While fire is believed to have been an important element of the ceremonies of the ancient people’s who built these monuments, it is not believed that cremations were done here. Cremations were not yet practiced, but would be in much later times, and it is believed that the Picts may have placed cremated remains in the Ring Cairn.

The fourth, smaller cairn previously mentioned is the Kerb Cairn, and it was made about a thousand years after the three larger cairns. This is when newcomers to the area started reusing the cairns for their own burials. It is in this Cairn that there appears to be evidence of the Pictish cremation burial, which occurred in about 500-600 AD.

And yes, of course this stop was partially influenced by Outlander. Craig Na Dun was based on the Clava Cairn Stones.

Our second stop was a surprise for Dan, and the real reason we went so far out of our way today. I booked us a two-hour introductory archery session at Bowhunter Archery. Yes, I did!

Bowhunter Archery

This was a fantastic experience that Dan and I enjoyed very much. We spent the first hour with Andy teaching us proper technique and practicing it until we got it reasonably correct.

We used recurve bows, we were taught how to string them, and we were kitted out with forearm protectors and quivers.

Andy first taught us how to target shoot, which involves using pins on the bows as sights to aim for the target. He explained that teaching target shooting technique is usually the easiest for beginners to learn and develop the proper technique. The technique involves pulling the string to the chin, and then a little more until it touches the tip of your nose.

It took three quarters of an hour of doing adequately before Andy suggested I try bow hunting instead, which means don’t use the pins, just aim from the tip of the arrow and pull to your cheekbone instead of your chin. He said most people don’t start out with bow hunting. It turns out I’m naturally inclined to bow hunting, because there was a noticeable improvement once I started using the technique.

The second hour was spent on the wilderness course they have set up in the forest. It was sort of like mini-golf for archery. You go around to different targets on uneven ground and with trees and bushes in somewhat distracting places. It tests your ability to gauge distances and where you need to aim to hit the target.

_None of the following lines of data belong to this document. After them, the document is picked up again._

Values estimated by a neural network (not calculations)

Calculations on tetragonal La4Pt3Al (space group I422) with ML-DFT (r2SCAN) yield a density of states at the Fermi energy of 0.79 per eV per atom.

Values estimated by a neural network for known or invented materials (not calculations)

ML-DFT-r2SCAN gives Al and Na on each other's sites in Na5Al32Ge4 [P4mm] (charge: 0) an antisite pair formation energy (nearby sites) of 1.0 eV.
ML-DFT-r2SCAN predicts that Al and Fe on each other's sites in FeCo6Al5 [Cmmm] (charge: 0) has an antisite pair formation energy (nearby sites) of 0.0 eV.
ML-r2SCAN+rVV10 gives Ca and La on each other's sites in RbCaLaI6 [P-31c] (charge: 0) an antisite pair formation energy (nearby sites) of 0.3 eV.
ML-DFT-r2SCAN gives Ge and Rb on each other's sites in Rb6Nb7Ge4 [Pnma] (charge: 0) an antisite pair formation energy (nearby sites) of 2.2 eV.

Estimates, from a fitted model

Importantly, the ML-estimated melting point of Mn3AgAs2 (space group Pnma) is 1229 K.
Importantly, the ML-estimated melting point of RbAsCl4 is 881 K.
Importantly, the ML-estimated melting point of As3Cl5 is 312 K.
Importantly, the ML-estimated melting point of Ti2Er7 is 1172 K.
# Neural-network predictions (not first-principles results)

Within ML-r2SCAN meta-GGA, ScVSnC in P6_3mc, hexagonal is found to have an imaginary part of the interband dielectric function at 5 eV of 12. La3YZr4O14 in R-3m was studied in ML-r2SCAN shifted to the HSE06 gap, where its V_d equals 40.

| crystal | symmetry | case | theory | estimated surface band gap [eV] |
|---|---|---|---|---|
| CsAgTe | I4/mmm | (101) surface | ML-r²SCAN+rVV10 | 1.51 |
| Ga4S3 | P21/c | (110) surface | ML-r²SCAN+rVV10 | 1.00 |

The end of the course was at the 3D site. They’ve got lizards, alligators, pigs, wolves, dinosaurs, and deer placed throughout the area for you to shoot at. We finished with a mini competition between Dan and I that we ended up tying. He got one kill shot and one wound shot to my three wound shots.

I may not have mentioned this, but despite Dan recently having purchased a recurve bow and arrows neither of us had actually ever used it. After today’s experience I think we’ll be calling our local archery club…

A couple hour drive back to Ballater followed by a short nap before supper at Clachan Grill brings us to the end of our day.